There are moments when it’s the finest country swing music you’ve ever heard, with a closed-eyes appearance from Bob Wills coming to mind as you listen to the opener, Duquesne Whistle – a tune co-written with the Grateful Dead’s Robert Hunter, as were all the songs on the last studio effort, Together Through Life.
Then there is a genuine slice of Delta blues, as echoes of Muddy Waters’s Mannish Boy can be heard in Early Roman Kings. Other blues tastes are scattered throughout, in Narrow Way (which has the delightful couplet, “I’m armed to the hilt, and I’m struggling hard/You won’t get out of here unscarred”) and Pay in Blood.
The title track, a 45 verse telling of the sinking of the Titanic is an epic folk song in the Dylan style with some delicious Celtic-country notes. He’s said he worked on it after “fooling around” with an earlier tune about the maritime disaster, the Carter Family’s The Titanic.
Here Dylan’s attention to detail is characteristically spot-on: “They battened down the hatches/But the hatches wouldn’t hold/They drowned upon the staircase/Of brass and polished gold.”
Elsewhere there are dark themes. A dire love triangle described in Tin Angel ends in grisly murder: “All three lovers together in a heap/Thrown into the grave, forever to sleep/Funeral torches blaze away/Through the towns and villages all night and all day.”
Early Roman Kings tells of despots massacring their people and John Lennon’s killing is a subtext to Roll On John - the least satisfying of the album’s 10 tunes, despite it being a heart-felt tribute from one great songwriter to another.
The bleakest tune is the blues and gospel tinged Pay in Blood, a reflection on a world that contains no light in the darkness. It does hark back to those bitter, spit in your face tunes from the 60s but doesn’t have the emotional impact or the musical power, as strong as the playing and singing might be.

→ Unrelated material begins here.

Simulation summary

(11-23)-oriented Fe₆Ga surface (R-3m, No. 166); r2SCAN; surface energy 2.39 J/m²
(311)-oriented AgScBr₄ surface (Cmmm, No. 65); r2SCAN (remark: perhaps lowered by a distortion); surface energy 0.13 J/m²
NiCoO2 (C2/m), (10-1) surface; r2SCAN; surface energy 1.24 J/m²
BiBeO(PO4) (P21/c), (10-2) surface; r2SCAN; surface energy 0.40 J/m²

Dylan sings: “Another politician pumping out the piss/Another angry beggar blowing you a kiss/You got the same eyes that your mother does/If only you could prove who your father was/Someone must have slipped a drug in your wine/You gulped it down and you cross the line/Man can’t live by bread alone/I pay in blood, but not my own.”
I love this record and it sits on the second top shelf of my Dylan collection but it isn’t top shelf stuff. You know that when you go back and listen to those zingers from 45 years ago. That was Dylan at the very top of his game. This is a brilliant song writer writing brilliant songs. The difference is vast.
Dylan’s voice has not been better for a long time, perhaps as lyrical as we’ve heard since Nashville Skyline (which has its own echoes on this collection). Charlie Sexton’s gentle guitar is as spell-binding as it’s always been and the band just rocks.
It is great Dylan but it’s not genius.